MEXICO CITY—A majority of Mexican state legislatures have approved changes in the constitution that open the country's state-run energy industry to greater private investment and end a 75-year-old monopoly of state oil company Petróleos Mexicanos.
     Early Monday, San Luis Potosí became the 17th state to vote in favor of the bill, which amends the constitution to allow for private firms to explore for and produce oil and gas for the first time since the 1938 expropriation of the industry.
     Constitutional amendments in Mexico require a two-thirds majority vote in the Senate and lower house, and approval by a majority of the 31 state legislatures.
      Last week, the Senate and the lower house of Congress approved the changes, which amend the three constitutional articles that formed the core of the country's restrictive energy laws. With the necessary state approvals, the Congress can declare the changes constitutional and send the bill to President Enrique Peña Nieto to be signed into law.
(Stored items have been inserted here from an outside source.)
Computed values

* In$_2$GeI$_4$ (space group C2/m): DFT (PBEsol) V/N 35.5 A^3/atom
* SnSi$_5$C$_6$ (space group P3m1), under biaxial strain of -1.6% in the (0001) plane: DFT (PBEsol) (remark: without LO-TO splitting) highest optical phonon frequency at Γ 938 1/cm
* Al$_5$As$_2$Sb$_3$ (space group Imm2): PET-OMAD-S (machine-learned potential) (remark: without LO-TO splitting) highest optical phonon frequency at Γ 344 1/cm
* LuGeTe (space group P4/nmm), in the ScGeTe lattice: DFT (PBEsol) density of states within about 0.2 eV of the Fermi energy 0.447 states/eV per atom, directionally averaged bare plasma frequency 5.427 eV, intraband plasma frequency ω$_p$ (E ∥ ab) 6.187 eV, Drude plasma frequency for light polarized along c 3.436 eV, mean ρ$_0$ × λ over crystal directions 13.19 10⁻¹⁶ Ω m², ρλ perpendicular to the c-axis 10.68 10⁻¹⁶ Ω m²
* K$_4$STe (space group R$\bar{3}$m): DFT (PBEsol) V/N 38.4 A^3/atom
* Na$_5$InO$_4$ (space group P2/m): DFT (PBEsol) V/N 13.1 A^3/atom
* Sn$_7$STe$_6$ (space group R$\bar{3}$m): revPBE0+SOC (remark: doubtful: the gap is so narrow that the bands may be crossed or inverted) calculated E$_g$ (direct) 0.117 eV
* Au4SnSiS6 (space group Cm): HISS (remark: doubtful: it relaxed to a cell whose proportions differ from the given one's by over 8%) V/N 27.7 A^3/atom
* Mg$_2$Zn$_3$SeTe$_4$ (space group R3m): DFT (r2SCAN) CBM effective mass 0.14 m_0
* half-Heusler TiCoSb, uniaxial strain ε = -1% along [110]: hybrid DFT (HSE06) calculated VBM–CBM gap 1.36 eV
* Cs4STe (space group R-3m): PET-OMat-S (machine-learned potential) shear modulus (VRH average) 3.87 GPa, VRH-averaged elastic modulus E 10.44 GPa, c$_{11}$ 15.15 GPa, c$_{12}$ 8.77 GPa, c$_{13}$ 9.64 GPa, c$_{33}$ 16.73 GPa
* half-Heusler TiIrAs (space group F$\bar{4}$3m): hybrid DFT (HSE06) calculated VBM–CBM gap 1.56 eV
* Ti$_2$Pt$_2$InSb (space group I$\bar{4}$2d): DFT (PBEsol) (remark: doubtful) CBM effective mass 0.69 m_0
* Sr$_2$Sb$_2$O$_7$ (space group Imma), (001) plane strained biaxially by -2.4%, remaining dimensions unchanged: DFT (PBEsol) calculated E$_g$ (direct) 2.318 eV
* SrSb$_2$ (space group P2$_1$/m): AM05 calculated VBM–CBM gap 0.00 eV
* NiAuAl$_2$ (space group P3m1): DFT (PBEsol) (remark: without LO-TO splitting) highest optical phonon frequency at Γ 360 1/cm
* Ba$_2$Ag$_6$SnPb (space group Amm2): hybrid DFT (HSE06) calculated VBM–CBM gap 0.00 eV
* V$_4$Au$_3$ (space group P6/mmm): mTASK calculated VBM–CBM gap 0.00 eV
* Ga$_2$Al$_3$O$_8$ (space group C2/m), (010) plane strained biaxially by +2%, remaining dimensions unchanged: DFT (r2SCAN) average nearest-neighbor distance 1.874 Å, distance from aluminum to the closest atom in its first coordination shell 1.880 Å, longest Al–neighbour distance in the first coordination sphere 1.977 Å
* Cd3HgS3Se (space group P3m1): HSE12 calculated VBM–CBM gap 1.62 eV
* Li$_2$TaBiO$_6$ (space group R3), under biaxial strain of +1.5% in the (0001) plane: MACE-MPA-0 (machine-learned potential) E(ε) − E(0) 2.979 meV atom⁻¹, average in-plane stress (σ$_{xx}$ + σ$_{yy}$)/2 (tensile > 0) 2.701 GPa
* LiAlSe2 (lithium aluminum diselenide) (space group P-4m2, No. 115): PET-MAD-S 1.6 (machine-learned potential) bulk modulus B$_0$ 42 GPa
* body-centered tetragonal In: DFT (PBEsol) ρλ perpendicular to the c-axis 7.308 10⁻¹⁶ Ω m², (ρλ)_c 6.844 10⁻¹⁶ Ω m²
* AgAuInAlS$_2$Se$_2$ (space group C2): DFT (PBEsol) (remark: doubtful) m$_h$* (harmonic average over directions) 0.875 m_0
* SnGe (space group F-43m): DFT (r2SCAN) V/N 28.8 A^3/atom
* ZrAgNi$_4$ (space group F$\bar{4}$3m): DFT (r2SCAN) ρ 9.256 g/cm^3, average nearest-neighbor distance 2.526 Å, lattice parameter a 6.778 Å, average distance from the Ni site to its 6 nearest neighbors 2.396 Å
* In3BP3Sb (space group P3m1): DFT (r2SCAN) ρ 4.867 g/cm^3, average nearest-neighbor distance 2.443 Å, lattice parameter a 4.051 Å, unit cell dimension c 13.68 Å, average distance from the In site to its 4 nearest neighbors 2.573 Å
* Nb$_4$Cr (space group I4/m): HSEsol density of states within about 0.2 eV of the Fermi energy 0.949 states/eV per atom
* CsRbNa$_2$Se$_2$ (space group P4mm): PET-MAD-S 1.6 (machine-learned potential) minimum optical phonon frequency ω$_{min}$ at the Γ point (imaginary modes negative) 55.42 1/cm
* PtPb$_2$ (space group Fm$\bar{3}$m): optB86b-vdW minimum optical phonon frequency ω$_{min}$ at the Γ point (imaginary modes negative) 92.33 1/cm
* AlB2PAs2 (space group Imm2), -1% uniaxial strain along [010]: DFT (r2SCAN) calculated E$_g$ (direct) 1.613 eV
* InSnSb (space group P6$_3$mc), +2.4% [0001] uniaxial strain, lateral dimensions fixed: DFT (r2SCAN) minimum optical phonon frequency ω$_{min}$ at the Γ point (imaginary modes negative) 42.14 1/cm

      Mr. Peña Nieto, who is on a state visit to Turkey, said he would sign the bill as soon as he gets it back from Congress, which he expects in the coming days, according to a transcript from the presidential press office.
      Once that happens, the government and Congress have four months to draw up the enabling legislation that will include, among other things, details of the contracts that will be offered.
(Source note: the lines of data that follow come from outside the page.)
Simulation summary

Calculations on cubic perovskite CsCdBr3 in Pm-3m with r²SCAN+rVV10 yield a bulk/shear modulus ratio of 2.06, a speed of sound (longitudinal) of 3.30 km/s, a shear-wave speed c_s of 1.79 km/s, an average sound speed v_avg of 2.00 km/s, a Debye temperature of 185 K and a minimum lattice contribution to the thermal conductivity of 0.37 W/(m·K).

Calculations on α-AgSbS2 in C2/c with r²SCAN yield a bulk/shear modulus ratio of 2.35, a speed of sound (longitudinal) of 2.83 km/s, a shear-wave speed c_s of 1.47 km/s, an average sound speed v_avg of 1.65 km/s, a Debye temperature of 170 K and a minimum lattice contribution to the thermal conductivity of 0.38 W/(m·K).

With r²SCAN+rVV10, we obtain for SnO in Pbcm a bulk/shear modulus ratio of 1.83, a speed of sound (longitudinal) of 2.85 km/s, a shear-wave speed c_s of 1.60 km/s, an average sound speed v_avg of 1.78 km/s, a Debye temperature of 203 K and a minimum lattice contribution to the thermal conductivity of 0.50 W/(m·K). As measured, SnO (P4/nmm) has a Debye temperature of 245 K.

Calculations on YNiGaAl3 in Cmcm with r²SCAN (remark: metallic, and in good metals electrons carry most of the heat) yield a bulk/shear modulus ratio of 1.60, a speed of sound (longitudinal) of 6.05 km/s, a shear-wave speed c_s of 3.53 km/s, an average sound speed v_avg of 3.92 km/s, a Debye temperature of 454 K and a minimum lattice contribution to the thermal conductivity of 1.1 W/(m·K).

Calculations on O4 Se1 Zn1 in Pnma with r²SCAN yield a bulk/shear modulus ratio of 2.04, a speed of sound (longitudinal) of 4.98 km/s, a shear-wave speed c_s of 2.71 km/s, an average sound speed v_avg of 3.03 km/s, a Debye temperature of 389 K and a minimum lattice contribution to the thermal conductivity of 1.1 W/(m·K).

With r²SCAN, we obtain for Cu1 Y8 Zn2 in C2/m (remark: metallic, and in good metals electrons carry most of the heat) a bulk/shear modulus ratio of 2.33, a speed of sound (longitudinal) of 3.96 km/s, a shear-wave speed c_s of 2.07 km/s, an average sound speed v_avg of 2.31 km/s, a Debye temperature of 230 K and a minimum lattice contribution to the thermal conductivity of 0.50 W/(m·K).

Calculations on Ba2 Cl7 Gd1 in P2_1/c with r²SCAN+rVV10 yield a bulk/shear modulus ratio of 2.26, a speed of sound (longitudinal) of 3.75 km/s, a shear-wave speed c_s of 1.98 km/s, an average sound speed v_avg of 2.22 km/s, a Debye temperature of 218 K and a minimum lattice contribution to the thermal conductivity of 0.47 W/(m·K).

With r²SCAN, we obtain for Pd4 Sn12 Y1 in Im-3 (remark: metallic, and in good metals electrons carry most of the heat) a bulk/shear modulus ratio of 5.89, a speed of sound (longitudinal) of 3.56 km/s, a shear-wave speed c_s of 1.33 km/s, an average sound speed v_avg of 1.50 km/s, a Debye temperature of 154 K and a minimum lattice contribution to the thermal conductivity of 0.41 W/(m·K).

With r²SCAN, we obtain for trechmannite AgAsS2 a bulk/shear modulus ratio of 2.38, a speed of sound (longitudinal) of 3.30 km/s, a shear-wave speed c_s of 1.71 km/s, an average sound speed v_avg of 1.92 km/s, a Debye temperature of 203 K and a minimum lattice contribution to the thermal conductivity of 0.47 W/(m·K).

Calculations on O9 Se3 Y2 in P-1 with r²SCAN yield a bulk/shear modulus ratio of 1.85, a speed of sound (longitudinal) of 4.32 km/s, a shear-wave speed c_s of 2.42 km/s, an average sound speed v_avg of 2.69 km/s, a Debye temperature of 323 K and a minimum lattice contribution to the thermal conductivity of 0.83 W/(m·K).

With r²SCAN, we obtain for C3 N6 Sm2 in C2/m a bulk/shear modulus ratio of 2.59, a speed of sound (longitudinal) of 5.80 km/s, a shear-wave speed c_s of 2.93 km/s, an average sound speed v_avg of 3.28 km/s, a Debye temperature of 410 K and a minimum lattice contribution to the thermal conductivity of 1.1 W/(m·K).

Calculations on As1 S3 Si1 in C2/m with r²SCAN+rVV10 yield a bulk/shear modulus ratio of 1.89, a speed of sound (longitudinal) of 3.66 km/s, a shear-wave speed c_s of 2.04 km/s, an average sound speed v_avg of 2.27 km/s, a Debye temperature of 240 K and a minimum lattice contribution to the thermal conductivity of 0.54 W/(m·K).

Calculations on Cu2 F6 Pt1 in C2/c with r²SCAN+rVV10 yield a bulk/shear modulus ratio of 3.22, a speed of sound (longitudinal) of 3.69 km/s, a shear-wave speed c_s of 1.73 km/s, an average sound speed v_avg of 1.95 km/s, a Debye temperature of 251 K and a minimum lattice contribution to the thermal conductivity of 0.74 W/(m·K).

Calculations on Au1 Mg1 Sc2 in P4/mmm with r²SCAN (remark: metallic, and in good metals electrons carry most of the heat) yield a bulk/shear modulus ratio of 1.55, a speed of sound (longitudinal) of 4.89 km/s, a shear-wave speed c_s of 2.88 km/s, an average sound speed v_avg of 3.19 km/s, a Debye temperature of 348 K and a minimum lattice contribution to the thermal conductivity of 0.80 W/(m·K).

With r²SCAN, we obtain for La4 O7 Rh1 in C2/m a bulk/shear modulus ratio of 2.39, a speed of sound (longitudinal) of 5.35 km/s, a shear-wave speed c_s of 2.77 km/s, an average sound speed v_avg of 3.11 km/s, a Debye temperature of 371 K and a minimum lattice contribution to the thermal conductivity of 0.98 W/(m·K).

With r²SCAN, we obtain for Nb1 Rh2 Zr6 in C2/m (remark: metallic, and in good metals electrons carry most of the heat) a bulk/shear modulus ratio of 3.07, a speed of sound (longitudinal) of 4.67 km/s, a shear-wave speed c_s of 2.22 km/s, an average sound speed v_avg of 2.50 km/s, a Debye temperature of 274 K and a minimum lattice contribution to the thermal conductivity of 0.69 W/(m·K).

Calculations on MnRh3As4 in Pm with r²SCAN (remark: metallic, and in good metals electrons carry most of the heat) yield a bulk/shear modulus ratio of 1.90, a speed of sound (longitudinal) of 4.80 km/s, a shear-wave speed c_s of 2.67 km/s, an average sound speed v_avg of 2.98 km/s, a Debye temperature of 354 K and a minimum lattice contribution to the thermal conductivity of 0.90 W/(m·K).

Calculations on In3 Pd1 Sr1 in I4mm with r²SCAN (remark: metallic, and in good metals electrons carry most of the heat) yield a bulk/shear modulus ratio of 2.93, a speed of sound (longitudinal) of 3.46 km/s, a shear-wave speed c_s of 1.68 km/s, an average sound speed v_avg of 1.88 km/s, a Debye temperature of 190 K and a minimum lattice contribution to the thermal conductivity of 0.44 W/(m·K).

With r²SCAN, we obtain for Al3 Pt4 Y1 in R-3m (remark: metallic, and in good metals electrons carry most of the heat) a bulk/shear modulus ratio of 2.16, a speed of sound (longitudinal) of 4.52 km/s, a shear-wave speed c_s of 2.42 km/s, an average sound speed v_avg of 2.70 km/s, a Debye temperature of 314 K and a minimum lattice contribution to the thermal conductivity of 0.79 W/(m·K).

With r²SCAN+U, we obtain for Fe2 K3 O4 in Fdd2 a bulk/shear modulus ratio of 2.03, a speed of sound (longitudinal) of 5.72 km/s, a shear-wave speed c_s of 3.12 km/s, an average sound speed v_avg of 3.48 km/s, a Debye temperature of 411 K and a minimum lattice contribution to the thermal conductivity of 1.0 W/(m·K).

With r²SCAN, we obtain for Ga7Al3 in P-1 (remark: metallic, and in good metals electrons carry most of the heat) a bulk/shear modulus ratio of 3.46, a speed of sound (longitudinal) of 4.08 km/s, a shear-wave speed c_s of 1.86 km/s, an average sound speed v_avg of 2.10 km/s, a Debye temperature of 240 K and a minimum lattice contribution to the thermal conductivity of 0.64 W/(m·K).

Calculations on Cl14 Fe1 Zr6 in Cmce with r²SCAN+rVV10 yield a bulk/shear modulus ratio of 1.64, a speed of sound (longitudinal) of 3.64 km/s, a shear-wave speed c_s of 2.11 km/s, an average sound speed v_avg of 2.34 km/s, a Debye temperature of 236 K and a minimum lattice contribution to the thermal conductivity of 0.50 W/(m·K).

Calculations on CeO(SeO4) in C2/c with r²SCAN yield a bulk/shear modulus ratio of 1.38, a speed of sound (longitudinal) of 3.69 km/s, a shear-wave speed c_s of 2.24 km/s, an average sound speed v_avg of 2.48 km/s, a Debye temperature of 285 K and a minimum lattice contribution to the thermal conductivity of 0.68 W/(m·K).

With r²SCAN, we obtain for Y4Al4O11 in Pm a bulk/shear modulus ratio of 1.64, a speed of sound (longitudinal) of 8.08 km/s, a shear-wave speed c_s of 4.69 km/s, an average sound speed v_avg of 5.20 km/s, a Debye temperature of 704 K and a minimum lattice contribution to the thermal conductivity of 2.0 W/(m·K).

With r²SCAN+rVV10, we obtain for Sb1 Se1 in P-3m1 (remark: metallic, and in good metals electrons carry most of the heat) a bulk/shear modulus ratio of 1.65, a speed of sound (longitudinal) of 3.23 km/s, a shear-wave speed c_s of 1.87 km/s, an average sound speed v_avg of 2.07 km/s, a Debye temperature of 203 K and a minimum lattice contribution to the thermal conductivity of 0.42 W/(m·K).

Calculations on CrRuAs2 in Pmn21 with r²SCAN (remark: metallic, and in good metals electrons carry most of the heat) yield a bulk/shear modulus ratio of 1.79, a speed of sound (longitudinal) of 5.49 km/s, a shear-wave speed c_s of 3.10 km/s, an average sound speed v_avg of 3.45 km/s, a Debye temperature of 412 K and a minimum lattice contribution to the thermal conductivity of 1.0 W/(m·K).

Calculations on Cu1 Ni1 Si2 Sr1 in I-4m2 with r²SCAN (remark: metallic, and in good metals electrons carry most of the heat) yield a bulk/shear modulus ratio of 1.69, a speed of sound (longitudinal) of 5.65 km/s, a shear-wave speed c_s of 3.25 km/s, an average sound speed v_avg of 3.61 km/s, a Debye temperature of 419 K and a minimum lattice contribution to the thermal conductivity of 1.0 W/(m·K).

With r²SCAN, we obtain for Ag1 Au1 In2 Pd2 Zr2 in P-4m2 (remark: metallic, and in good metals electrons carry most of the heat) a bulk/shear modulus ratio of 5.01, a speed of sound (longitudinal) of 4.10 km/s, a shear-wave speed c_s of 1.63 km/s, an average sound speed v_avg of 1.84 km/s, a Debye temperature of 207 K and a minimum lattice contribution to the thermal conductivity of 0.58 W/(m·K).

With r²SCAN, we obtain for Ga1 N1 Nb2 in P6_3/mmc (remark: metallic, and in good metals electrons carry most of the heat) a bulk/shear modulus ratio of 1.93, a speed of sound (longitudinal) of 6.66 km/s, a shear-wave speed c_s of 3.69 km/s, an average sound speed v_avg of 4.11 km/s, a Debye temperature of 510 K and a minimum lattice contribution to the thermal conductivity of 1.4 W/(m·K).

With r²SCAN, we obtain for Co1 Cr1 Ir1 Mo1 in Pmmm (remark: metallic, and in good metals electrons carry most of the heat) a bulk/shear modulus ratio of 1.72, a speed of sound (longitudinal) of 5.43 km/s, a shear-wave speed c_s of 3.10 km/s, an average sound speed v_avg of 3.45 km/s, a Debye temperature of 434 K and a minimum lattice contribution to the thermal conductivity of 1.2 W/(m·K).

Calculations on SrHAsO4·H2O in Pbca with r²SCAN yield a bulk/shear modulus ratio of 2.22, a speed of sound (longitudinal) of 4.98 km/s, a shear-wave speed c_s of 2.64 km/s, an average sound speed v_avg of 2.95 km/s, a Debye temperature of 393 K and a minimum lattice contribution to the thermal conductivity of 1.1 W/(m·K).

Calculations on Pd1 Rh1 Sn2 Sr1 in P4/nmm with r²SCAN (remark: metallic, and in good metals electrons carry most of the heat) yield a bulk/shear modulus ratio of 2.55, a speed of sound (longitudinal) of 4.15 km/s, a shear-wave speed c_s of 2.11 km/s, an average sound speed v_avg of 2.36 km/s, a Debye temperature of 249 K and a minimum lattice contribution to the thermal conductivity of 0.58 W/(m·K).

Under the new energy laws, private oil companies will be allowed to produce oil and gas, either sharing profits in joint ventures with the government, sharing production, or under licenses where they will pay royalties on oil produced.
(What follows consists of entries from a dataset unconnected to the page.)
At the MS0 level, wurtzite ZnTe (P6$_3$mc) (under +1.2% shear between [11$\bar{2}$0] and [0001]) shows a theoretical E$_g$ (direct) of 1.524 eV. In the lab, ZnTe (P63mc) shows a band gap of 2.3 eV (nanostructure, micro-photoluminescence of single nanowires at room temperature).
According to r²SCANh, MgSbO$_2$F (P2$_1$/m) has a theoretical E$_g$ (direct) of 4.891 eV.
At the hybrid DFT (HSE06) level, Cs$_3$Au$_2$Cl (Immm) shows a theoretical E$_g$ (direct) of 3.173 eV.
At the DFT (PBEsol) level, InAlS$_3$ (R32) shows a theoretical E$_g$ (direct) of 1.708 eV.
According to AM05, MgHgS$_2$ (P3m1) (+1.5% strain applied along the [1$\bar{1}$00] axis) has a theoretical E$_g$ (direct) of 0.500 eV.
According to MS2, BeMgZn2S4 (P-42m) (-1.5% biaxial strain in the (100) plane, other dimensions held) has a theoretical E$_g$ (direct) of 3.508 eV.
According to DFT (PBEsol), CdIn$_2$S$_4$ (I$\bar{4}$2m) has a theoretical E$_g$ (direct) of 1.268 eV. In experiments on CdIn2S4 (phase not stated), the smallest direct gap is 2.65 eV (77 K, photovoltaic effect).
At the HSEsol level, beta-V2O5 (P21/m) (+2.4% uniaxial strain along [100]) shows a theoretical E$_g$ (direct) of 3.235 eV. When unstrained V2O5 (Pmmn) is measured, the smallest direct gap is 2.3 eV (powder, diffuse reflectance).
At the HSE12s level, Sr$_3$CaF$_8$ (I4/mmm) shows a theoretical E$_g$ (direct) of 9.638 eV.
At the hybrid DFT (HSE06) level, Sr$_2$BiNbO$_6$ (C2/m) shows a theoretical E$_g$ (direct) of 3.134 eV.
At the hybrid DFT (HSE06) level, BaSrInAsO$_6$ (F$\bar{4}$3m) shows a theoretical E$_g$ (direct) of 2.079 eV.
At the HLE16 level, Bi2OS2 (C2/m) shows a theoretical E$_g$ (direct) of 2.041 eV. When Bi2OS2 (tetragonal layered, CeOBiS2 type, P4/nmm) is measured, the band gap is 0.99 eV (powder, diffuse reflectance).
At the hybrid DFT (HSE06) level, LiCd$_2$GaTe$_4$ (I$\bar{4}$2m) shows a theoretical E$_g$ (direct) of 2.075 eV.
According to HSE06+D3, BS (Fmm2) (with the lattice vectors of BSe) has a theoretical E$_g$ (direct) of 3.709 eV.
At the SCAN level, ScAsO$_3$ (R3m) shows a theoretical E$_g$ (direct) of 4.794 eV.
At the DD-r²SCANH level, PdSe$_2$I$_6$ (P$\bar{1}$) (at 4 gigapascals) shows a theoretical E$_g$ (direct) of 0.790 eV.
At the hybrid DFT (HSE06) level, In$_2$AlGaSe$_6$ (P1) shows a theoretical E$_g$ (direct) of 1.915 eV.
At the hybrid DFT (HSE06) level, Cu$_2$CdSnSe$_3$Te (Cm) (-1.5% biaxial strain parallel to (010), zero out-of-plane strain) shows a theoretical E$_g$ (direct) of 0.750 eV, an E$_{strained}$ − E$_{unstrained}$ of 5.229 meV per atom and an average in-plane stress (σ$_{xx}$ + σ$_{yy}$)/2 (tensile > 0) of -2.112 GPa.
According to DSH, Ba$_3$Sb$_2$O$_8$ (R$\bar{3}$m) ((0001)-plane biaxial strain: +1.2%) has a theoretical E$_g$ (direct) of 6.441 eV.
According to revM11, BaCa$_2$Sb$_2$ (P$\bar{3}$m1) has a theoretical E$_g$ (direct) of 6.482 eV.
At the B1WC level, Cd$_4$ZnTe$_5$ (I$\bar{4}$m2) shows a theoretical E$_g$ (direct) of 1.471 eV. In experiments on Cd4ZnTe5 (alloy, F-43m), the band gap is 1.57 eV (300 K, optical transmission cut-on).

      It also opens up oil refining, electricity and other areas of the energy industry to private concerns.
     Passage of the energy bill, which was supported by the ruling party and conservative opposition but opposed by leftist opposition groups, marks the high point in a number of legal changes that Mr. Peña Nieto's administration managed to pass in its first year to raise the country's long-term growth potential. Earlier overhauls were made in education, telecommunications, banking and tax laws.